- Text for analysis:
------------------------------------------------

United States District Court, E.D. New York
May 11, 2010
07-CV-4319 (SLT) (E.D.N.Y. May. 11, 2010)

Opinion

07-CV-4319 (SLT).

May 11, 2010


MEMORANDUM AND ORDER


Petitioner Chandler Celestin petitions this Court for a writ of habeas corpus pursuant to 28 U.S.C. § 2254, seeking to challenge his 1997 conviction on two counts of attempted murder in the second degree, and one count each of attempted arson in the second degree, robbery in the first degree, and criminal possession of a weapon in the second degree. Respondent now moves to dismiss the petition as time-barred under 28 U.S.C. § 2244(d). For the reasons set forth below, Respondent's motion is granted and the petition is dismissed as untimely.

BACKGROUND

On January 27, 1997, at approximately 4:00 p.m., Celestin and his uncle, Michael Johnson, entered a restaurant located at 66 Eldert Street in Brooklyn, New York. Inside the restaurant were several employees and a customer. Johnson pointed a handgun at the head of one of the employees and ordered him to lie down. At Johnson's request, Celestin took out another gun, pointed it at the customer, and ordered him to the ground. Johnson then sprayed lighter fluid on the floor and on the two individuals on the ground, displayed a book of matches, and stated that he and Celestin intended to burn down the restaurant.

Unbeknownst to Johnson and Celestin, Police Officer Michael Murphy had seen Johnson enter the restaurant carrying a handgun. Officer Murphy requested assistance and police soon arrived at the scene. Celestin and Johnson attempted to flee but were quickly apprehended. Celestin subsequently gave a written statement describing his uncle's commission of the robbery, but admitted no involvement in the crime other than possessing a handgun which police found in a garbage can in the restaurant. Thereafter, Celestin and Johnson were each charged with two counts of attempted murder in the second degree, one count of attempted arson in the second degree, two counts of robbery in the first degree, and other lesser offenses.

------------------------------------------------

- What to produce: Based on the court opinion on Celestin's habeas petition, decide whether each statement below agrees with it. Reply yes or no for each and quote the deciding words exactly. (a) Celestin was the one who sprayed lighter fluid on the floor. (b) Police found a handgun in a garbage can in the restaurant. (c) The court denied the Respondent's motion.

------------------------------------------------

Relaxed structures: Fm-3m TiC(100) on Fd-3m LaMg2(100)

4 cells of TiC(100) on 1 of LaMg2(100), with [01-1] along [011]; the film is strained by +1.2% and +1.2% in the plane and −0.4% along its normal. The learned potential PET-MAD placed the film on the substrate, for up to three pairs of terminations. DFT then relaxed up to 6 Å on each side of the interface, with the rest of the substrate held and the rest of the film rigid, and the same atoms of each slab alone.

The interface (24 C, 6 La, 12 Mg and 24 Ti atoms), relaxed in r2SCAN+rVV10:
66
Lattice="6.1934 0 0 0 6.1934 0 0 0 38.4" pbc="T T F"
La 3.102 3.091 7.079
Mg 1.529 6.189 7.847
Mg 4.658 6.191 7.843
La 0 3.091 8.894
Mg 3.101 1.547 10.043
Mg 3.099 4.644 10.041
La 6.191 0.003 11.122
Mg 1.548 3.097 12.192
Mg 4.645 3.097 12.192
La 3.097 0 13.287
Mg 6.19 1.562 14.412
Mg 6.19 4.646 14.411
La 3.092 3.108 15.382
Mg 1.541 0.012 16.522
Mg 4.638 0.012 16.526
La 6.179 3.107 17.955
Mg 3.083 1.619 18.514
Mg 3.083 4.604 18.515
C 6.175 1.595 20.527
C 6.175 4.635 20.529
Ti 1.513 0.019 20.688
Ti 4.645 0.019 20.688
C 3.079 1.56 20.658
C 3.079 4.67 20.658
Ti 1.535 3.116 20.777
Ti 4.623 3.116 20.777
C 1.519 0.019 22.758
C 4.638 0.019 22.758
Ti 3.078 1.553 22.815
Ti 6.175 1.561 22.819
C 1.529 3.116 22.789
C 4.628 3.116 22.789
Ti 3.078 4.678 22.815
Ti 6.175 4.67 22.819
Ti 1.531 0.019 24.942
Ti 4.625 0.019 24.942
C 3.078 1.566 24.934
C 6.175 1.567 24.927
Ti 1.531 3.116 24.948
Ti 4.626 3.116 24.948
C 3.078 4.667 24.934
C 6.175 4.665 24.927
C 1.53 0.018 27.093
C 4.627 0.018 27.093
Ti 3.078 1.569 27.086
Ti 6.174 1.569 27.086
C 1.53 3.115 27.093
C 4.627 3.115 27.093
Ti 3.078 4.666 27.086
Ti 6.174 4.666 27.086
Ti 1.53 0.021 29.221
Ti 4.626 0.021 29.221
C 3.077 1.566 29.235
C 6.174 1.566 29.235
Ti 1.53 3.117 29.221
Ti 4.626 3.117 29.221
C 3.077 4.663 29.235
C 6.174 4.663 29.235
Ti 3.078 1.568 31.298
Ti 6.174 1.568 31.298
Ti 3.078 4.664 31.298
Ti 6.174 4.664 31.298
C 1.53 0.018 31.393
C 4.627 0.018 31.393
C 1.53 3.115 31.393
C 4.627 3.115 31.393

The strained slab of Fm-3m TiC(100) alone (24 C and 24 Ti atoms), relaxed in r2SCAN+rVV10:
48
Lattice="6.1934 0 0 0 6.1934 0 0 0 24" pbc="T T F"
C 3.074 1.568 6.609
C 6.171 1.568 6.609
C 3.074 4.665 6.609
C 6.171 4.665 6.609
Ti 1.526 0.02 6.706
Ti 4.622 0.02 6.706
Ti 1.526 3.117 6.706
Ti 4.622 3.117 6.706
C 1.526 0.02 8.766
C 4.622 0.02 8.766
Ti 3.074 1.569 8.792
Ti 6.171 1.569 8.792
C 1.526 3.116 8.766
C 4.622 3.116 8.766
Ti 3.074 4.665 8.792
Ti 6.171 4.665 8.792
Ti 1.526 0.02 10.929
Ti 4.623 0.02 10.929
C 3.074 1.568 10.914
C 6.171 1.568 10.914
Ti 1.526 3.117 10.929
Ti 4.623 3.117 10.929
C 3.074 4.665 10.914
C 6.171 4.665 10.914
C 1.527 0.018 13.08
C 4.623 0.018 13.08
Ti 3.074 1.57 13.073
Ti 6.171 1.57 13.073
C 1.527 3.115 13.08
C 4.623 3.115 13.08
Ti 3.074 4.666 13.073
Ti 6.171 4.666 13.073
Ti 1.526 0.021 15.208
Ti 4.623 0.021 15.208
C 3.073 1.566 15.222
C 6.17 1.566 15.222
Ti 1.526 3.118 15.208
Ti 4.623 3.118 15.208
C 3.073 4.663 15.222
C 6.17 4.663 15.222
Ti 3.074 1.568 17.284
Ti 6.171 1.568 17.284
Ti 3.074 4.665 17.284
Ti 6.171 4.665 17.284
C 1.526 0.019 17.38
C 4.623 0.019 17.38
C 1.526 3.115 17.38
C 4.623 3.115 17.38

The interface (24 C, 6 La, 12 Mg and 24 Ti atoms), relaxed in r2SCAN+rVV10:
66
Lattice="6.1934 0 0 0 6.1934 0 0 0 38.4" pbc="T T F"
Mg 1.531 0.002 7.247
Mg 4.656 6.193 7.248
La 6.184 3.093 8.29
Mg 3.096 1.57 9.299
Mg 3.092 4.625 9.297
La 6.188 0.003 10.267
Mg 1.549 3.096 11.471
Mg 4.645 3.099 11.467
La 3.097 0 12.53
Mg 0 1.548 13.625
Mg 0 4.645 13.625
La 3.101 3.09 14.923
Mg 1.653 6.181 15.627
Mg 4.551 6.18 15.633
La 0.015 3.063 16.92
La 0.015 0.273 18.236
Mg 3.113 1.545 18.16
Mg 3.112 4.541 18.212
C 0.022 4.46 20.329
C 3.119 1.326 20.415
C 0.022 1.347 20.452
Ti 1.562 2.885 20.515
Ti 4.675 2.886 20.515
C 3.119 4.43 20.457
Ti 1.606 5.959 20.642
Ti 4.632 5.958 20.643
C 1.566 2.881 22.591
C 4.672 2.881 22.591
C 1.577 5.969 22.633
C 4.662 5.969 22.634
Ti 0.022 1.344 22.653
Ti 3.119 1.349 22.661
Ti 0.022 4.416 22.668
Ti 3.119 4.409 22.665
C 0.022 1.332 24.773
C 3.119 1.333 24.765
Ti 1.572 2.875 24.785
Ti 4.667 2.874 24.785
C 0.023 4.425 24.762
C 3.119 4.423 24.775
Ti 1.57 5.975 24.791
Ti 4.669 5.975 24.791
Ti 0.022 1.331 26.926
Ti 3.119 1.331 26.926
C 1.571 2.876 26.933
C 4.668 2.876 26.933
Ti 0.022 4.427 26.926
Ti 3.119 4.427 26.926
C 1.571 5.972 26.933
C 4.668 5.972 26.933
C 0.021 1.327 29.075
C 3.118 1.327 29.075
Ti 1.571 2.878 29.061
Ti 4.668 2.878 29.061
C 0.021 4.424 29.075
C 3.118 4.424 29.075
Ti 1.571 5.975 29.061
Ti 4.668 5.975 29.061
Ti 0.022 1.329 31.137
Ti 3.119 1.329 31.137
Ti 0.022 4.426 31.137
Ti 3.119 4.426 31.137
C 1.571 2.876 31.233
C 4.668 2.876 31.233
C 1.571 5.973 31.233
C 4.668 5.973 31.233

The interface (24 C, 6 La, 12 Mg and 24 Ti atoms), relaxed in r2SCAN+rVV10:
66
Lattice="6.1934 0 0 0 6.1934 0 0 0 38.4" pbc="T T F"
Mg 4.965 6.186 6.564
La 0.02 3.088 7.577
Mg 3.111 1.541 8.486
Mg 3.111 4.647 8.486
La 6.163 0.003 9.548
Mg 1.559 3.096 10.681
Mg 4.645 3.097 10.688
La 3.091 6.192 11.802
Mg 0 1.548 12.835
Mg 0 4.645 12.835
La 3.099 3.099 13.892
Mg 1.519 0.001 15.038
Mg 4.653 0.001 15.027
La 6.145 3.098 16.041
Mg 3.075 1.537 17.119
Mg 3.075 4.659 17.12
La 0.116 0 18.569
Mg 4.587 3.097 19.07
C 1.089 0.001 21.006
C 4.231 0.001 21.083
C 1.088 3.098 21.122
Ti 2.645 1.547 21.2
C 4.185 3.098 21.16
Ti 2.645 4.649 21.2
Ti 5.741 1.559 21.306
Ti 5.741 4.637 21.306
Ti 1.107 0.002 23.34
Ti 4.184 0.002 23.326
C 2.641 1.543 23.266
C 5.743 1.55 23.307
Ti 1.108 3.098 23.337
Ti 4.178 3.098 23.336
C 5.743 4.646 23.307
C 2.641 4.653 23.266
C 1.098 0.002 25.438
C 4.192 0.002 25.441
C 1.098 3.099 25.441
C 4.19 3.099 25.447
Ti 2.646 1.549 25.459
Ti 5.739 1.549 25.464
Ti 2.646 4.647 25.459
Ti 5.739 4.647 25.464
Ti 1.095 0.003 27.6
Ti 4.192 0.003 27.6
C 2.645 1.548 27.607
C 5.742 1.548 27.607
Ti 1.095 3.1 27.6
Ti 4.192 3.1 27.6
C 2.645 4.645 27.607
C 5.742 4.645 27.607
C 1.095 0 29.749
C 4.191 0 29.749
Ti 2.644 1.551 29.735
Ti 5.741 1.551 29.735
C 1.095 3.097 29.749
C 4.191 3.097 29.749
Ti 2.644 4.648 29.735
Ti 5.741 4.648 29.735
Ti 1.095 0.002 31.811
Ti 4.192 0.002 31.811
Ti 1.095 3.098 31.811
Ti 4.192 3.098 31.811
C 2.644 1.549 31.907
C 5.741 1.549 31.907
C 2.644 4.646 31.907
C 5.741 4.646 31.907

------------------------------------------------

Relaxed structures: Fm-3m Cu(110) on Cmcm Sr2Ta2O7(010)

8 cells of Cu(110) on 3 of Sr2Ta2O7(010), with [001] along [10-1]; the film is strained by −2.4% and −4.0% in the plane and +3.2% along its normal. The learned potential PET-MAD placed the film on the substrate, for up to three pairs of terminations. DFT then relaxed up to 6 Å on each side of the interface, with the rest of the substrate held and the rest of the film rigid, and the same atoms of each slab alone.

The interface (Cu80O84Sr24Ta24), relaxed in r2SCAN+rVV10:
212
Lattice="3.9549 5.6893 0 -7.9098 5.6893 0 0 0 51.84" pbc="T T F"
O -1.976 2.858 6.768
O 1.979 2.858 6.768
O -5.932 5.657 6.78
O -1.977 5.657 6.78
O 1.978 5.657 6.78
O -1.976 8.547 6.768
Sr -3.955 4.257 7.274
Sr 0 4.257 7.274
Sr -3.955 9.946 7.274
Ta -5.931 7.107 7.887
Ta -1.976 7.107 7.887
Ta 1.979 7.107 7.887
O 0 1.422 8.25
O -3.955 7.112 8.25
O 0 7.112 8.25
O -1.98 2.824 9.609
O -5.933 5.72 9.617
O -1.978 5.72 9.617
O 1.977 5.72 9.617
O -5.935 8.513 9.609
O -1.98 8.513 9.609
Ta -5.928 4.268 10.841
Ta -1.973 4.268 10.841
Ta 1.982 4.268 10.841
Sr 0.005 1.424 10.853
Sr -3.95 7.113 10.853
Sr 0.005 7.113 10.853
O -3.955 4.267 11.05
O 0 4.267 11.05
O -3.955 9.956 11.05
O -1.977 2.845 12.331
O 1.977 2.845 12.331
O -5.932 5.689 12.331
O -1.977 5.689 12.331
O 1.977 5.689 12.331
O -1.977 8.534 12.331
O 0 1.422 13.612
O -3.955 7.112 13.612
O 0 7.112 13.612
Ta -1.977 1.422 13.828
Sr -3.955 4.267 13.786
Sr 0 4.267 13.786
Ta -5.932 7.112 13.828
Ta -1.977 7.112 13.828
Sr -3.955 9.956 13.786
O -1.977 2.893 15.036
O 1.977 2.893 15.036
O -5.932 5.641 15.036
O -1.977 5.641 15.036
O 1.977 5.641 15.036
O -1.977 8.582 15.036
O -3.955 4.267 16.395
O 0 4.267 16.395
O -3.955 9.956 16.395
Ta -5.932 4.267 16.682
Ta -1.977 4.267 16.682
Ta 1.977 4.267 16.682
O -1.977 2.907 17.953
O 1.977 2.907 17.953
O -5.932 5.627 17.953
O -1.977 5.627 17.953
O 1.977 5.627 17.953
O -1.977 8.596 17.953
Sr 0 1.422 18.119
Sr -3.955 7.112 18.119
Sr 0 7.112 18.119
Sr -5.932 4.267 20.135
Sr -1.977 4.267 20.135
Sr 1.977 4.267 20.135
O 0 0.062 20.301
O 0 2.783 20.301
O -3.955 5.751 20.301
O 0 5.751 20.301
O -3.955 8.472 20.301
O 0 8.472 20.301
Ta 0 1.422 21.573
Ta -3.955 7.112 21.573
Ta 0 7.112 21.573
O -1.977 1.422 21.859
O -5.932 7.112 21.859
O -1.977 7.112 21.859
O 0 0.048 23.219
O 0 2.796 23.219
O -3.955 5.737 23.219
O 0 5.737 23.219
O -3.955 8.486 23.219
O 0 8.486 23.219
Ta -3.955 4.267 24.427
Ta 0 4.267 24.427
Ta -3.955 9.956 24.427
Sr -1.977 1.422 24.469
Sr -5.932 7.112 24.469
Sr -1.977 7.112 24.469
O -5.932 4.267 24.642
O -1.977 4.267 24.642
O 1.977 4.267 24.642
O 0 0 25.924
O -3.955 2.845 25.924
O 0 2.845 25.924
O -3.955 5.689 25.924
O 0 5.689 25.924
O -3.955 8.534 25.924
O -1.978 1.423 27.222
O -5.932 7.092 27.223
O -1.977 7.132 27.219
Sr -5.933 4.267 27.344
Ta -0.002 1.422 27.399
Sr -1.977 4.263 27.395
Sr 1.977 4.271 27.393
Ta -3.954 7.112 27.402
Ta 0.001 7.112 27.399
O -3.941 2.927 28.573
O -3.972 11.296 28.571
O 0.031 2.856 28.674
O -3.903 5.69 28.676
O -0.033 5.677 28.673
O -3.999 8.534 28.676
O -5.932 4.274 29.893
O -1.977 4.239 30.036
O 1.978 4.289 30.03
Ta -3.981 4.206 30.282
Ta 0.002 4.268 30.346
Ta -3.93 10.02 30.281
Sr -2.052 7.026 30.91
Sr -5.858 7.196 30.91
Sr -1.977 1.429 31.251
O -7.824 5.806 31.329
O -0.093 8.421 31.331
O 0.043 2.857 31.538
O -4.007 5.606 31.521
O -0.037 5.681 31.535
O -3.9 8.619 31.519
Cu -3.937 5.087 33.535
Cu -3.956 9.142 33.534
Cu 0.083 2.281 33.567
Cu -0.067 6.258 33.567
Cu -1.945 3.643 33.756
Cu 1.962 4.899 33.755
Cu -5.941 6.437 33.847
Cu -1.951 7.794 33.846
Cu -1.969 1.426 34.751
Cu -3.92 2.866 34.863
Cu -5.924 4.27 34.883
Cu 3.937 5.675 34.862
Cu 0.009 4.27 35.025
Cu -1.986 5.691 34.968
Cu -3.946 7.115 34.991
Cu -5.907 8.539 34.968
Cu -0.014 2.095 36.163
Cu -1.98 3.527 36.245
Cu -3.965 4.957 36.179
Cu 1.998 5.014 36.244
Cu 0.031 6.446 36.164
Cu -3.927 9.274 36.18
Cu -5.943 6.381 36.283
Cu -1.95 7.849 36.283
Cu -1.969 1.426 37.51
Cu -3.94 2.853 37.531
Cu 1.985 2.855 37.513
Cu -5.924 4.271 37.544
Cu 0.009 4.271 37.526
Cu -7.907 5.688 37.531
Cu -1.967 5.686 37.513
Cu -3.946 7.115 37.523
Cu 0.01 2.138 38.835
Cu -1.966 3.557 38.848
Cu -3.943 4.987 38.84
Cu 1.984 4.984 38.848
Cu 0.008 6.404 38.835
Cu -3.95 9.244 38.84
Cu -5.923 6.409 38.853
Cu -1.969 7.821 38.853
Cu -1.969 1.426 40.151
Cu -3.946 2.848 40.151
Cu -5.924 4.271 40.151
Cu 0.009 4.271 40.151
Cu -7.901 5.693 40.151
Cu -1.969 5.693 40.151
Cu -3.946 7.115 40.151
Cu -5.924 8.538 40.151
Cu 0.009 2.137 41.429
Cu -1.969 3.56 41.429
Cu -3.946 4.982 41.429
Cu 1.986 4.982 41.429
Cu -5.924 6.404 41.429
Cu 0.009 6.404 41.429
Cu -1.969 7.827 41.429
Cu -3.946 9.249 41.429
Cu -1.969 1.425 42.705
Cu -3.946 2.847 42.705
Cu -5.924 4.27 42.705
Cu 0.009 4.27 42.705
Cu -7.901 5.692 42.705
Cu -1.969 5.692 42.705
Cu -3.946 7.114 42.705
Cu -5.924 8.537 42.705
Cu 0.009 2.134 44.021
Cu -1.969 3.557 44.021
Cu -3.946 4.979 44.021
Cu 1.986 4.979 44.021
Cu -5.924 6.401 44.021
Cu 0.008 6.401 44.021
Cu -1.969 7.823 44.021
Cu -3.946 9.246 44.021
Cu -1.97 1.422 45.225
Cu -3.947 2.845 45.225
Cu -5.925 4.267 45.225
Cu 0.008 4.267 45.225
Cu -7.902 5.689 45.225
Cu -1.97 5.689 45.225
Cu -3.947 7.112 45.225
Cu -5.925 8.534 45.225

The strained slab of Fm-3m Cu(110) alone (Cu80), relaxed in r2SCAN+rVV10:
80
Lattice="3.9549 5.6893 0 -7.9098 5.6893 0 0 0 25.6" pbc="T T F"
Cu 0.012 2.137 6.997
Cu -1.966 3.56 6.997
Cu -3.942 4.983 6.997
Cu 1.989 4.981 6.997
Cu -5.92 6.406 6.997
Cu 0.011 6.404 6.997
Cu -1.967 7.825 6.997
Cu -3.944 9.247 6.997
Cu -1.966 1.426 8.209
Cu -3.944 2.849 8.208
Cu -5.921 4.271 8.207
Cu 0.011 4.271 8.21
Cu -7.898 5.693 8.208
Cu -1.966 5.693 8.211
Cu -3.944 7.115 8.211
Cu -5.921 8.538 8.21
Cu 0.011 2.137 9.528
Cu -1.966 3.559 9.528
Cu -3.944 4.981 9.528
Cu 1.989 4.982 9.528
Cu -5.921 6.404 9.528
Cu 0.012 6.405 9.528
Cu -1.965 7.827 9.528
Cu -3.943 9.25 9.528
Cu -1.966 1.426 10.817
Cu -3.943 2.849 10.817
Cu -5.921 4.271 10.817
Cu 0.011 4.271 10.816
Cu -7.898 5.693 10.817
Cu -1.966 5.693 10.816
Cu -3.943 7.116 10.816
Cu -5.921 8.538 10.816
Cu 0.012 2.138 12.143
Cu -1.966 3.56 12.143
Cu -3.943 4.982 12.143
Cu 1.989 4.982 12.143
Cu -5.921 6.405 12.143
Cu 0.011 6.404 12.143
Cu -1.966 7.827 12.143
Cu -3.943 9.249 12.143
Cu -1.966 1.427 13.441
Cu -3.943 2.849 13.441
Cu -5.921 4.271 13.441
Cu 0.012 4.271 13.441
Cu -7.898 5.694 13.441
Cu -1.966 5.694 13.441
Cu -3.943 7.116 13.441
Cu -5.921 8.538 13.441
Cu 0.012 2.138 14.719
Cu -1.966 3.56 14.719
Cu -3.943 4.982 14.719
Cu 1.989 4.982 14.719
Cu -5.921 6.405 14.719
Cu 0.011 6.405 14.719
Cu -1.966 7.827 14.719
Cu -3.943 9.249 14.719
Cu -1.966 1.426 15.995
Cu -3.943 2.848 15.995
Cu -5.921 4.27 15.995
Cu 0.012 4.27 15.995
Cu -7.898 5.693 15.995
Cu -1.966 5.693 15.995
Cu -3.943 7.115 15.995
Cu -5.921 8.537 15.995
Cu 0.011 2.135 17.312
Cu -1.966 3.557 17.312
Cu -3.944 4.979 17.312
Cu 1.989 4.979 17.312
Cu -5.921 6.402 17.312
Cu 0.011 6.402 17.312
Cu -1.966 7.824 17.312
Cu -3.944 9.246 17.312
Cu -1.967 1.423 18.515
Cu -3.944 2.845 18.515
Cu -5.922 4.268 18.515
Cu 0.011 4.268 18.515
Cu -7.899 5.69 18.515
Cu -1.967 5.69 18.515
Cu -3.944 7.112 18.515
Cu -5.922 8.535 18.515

------------------------------------------------

- Solved problem:
(a) No: "Johnson then sprayed lighter fluid on the floor and on the two individuals on the ground".
(b) Yes: "a handgun which police found in a garbage can in the restaurant".
(c) No: "Respondent's motion is granted and the petition is dismissed as untimely".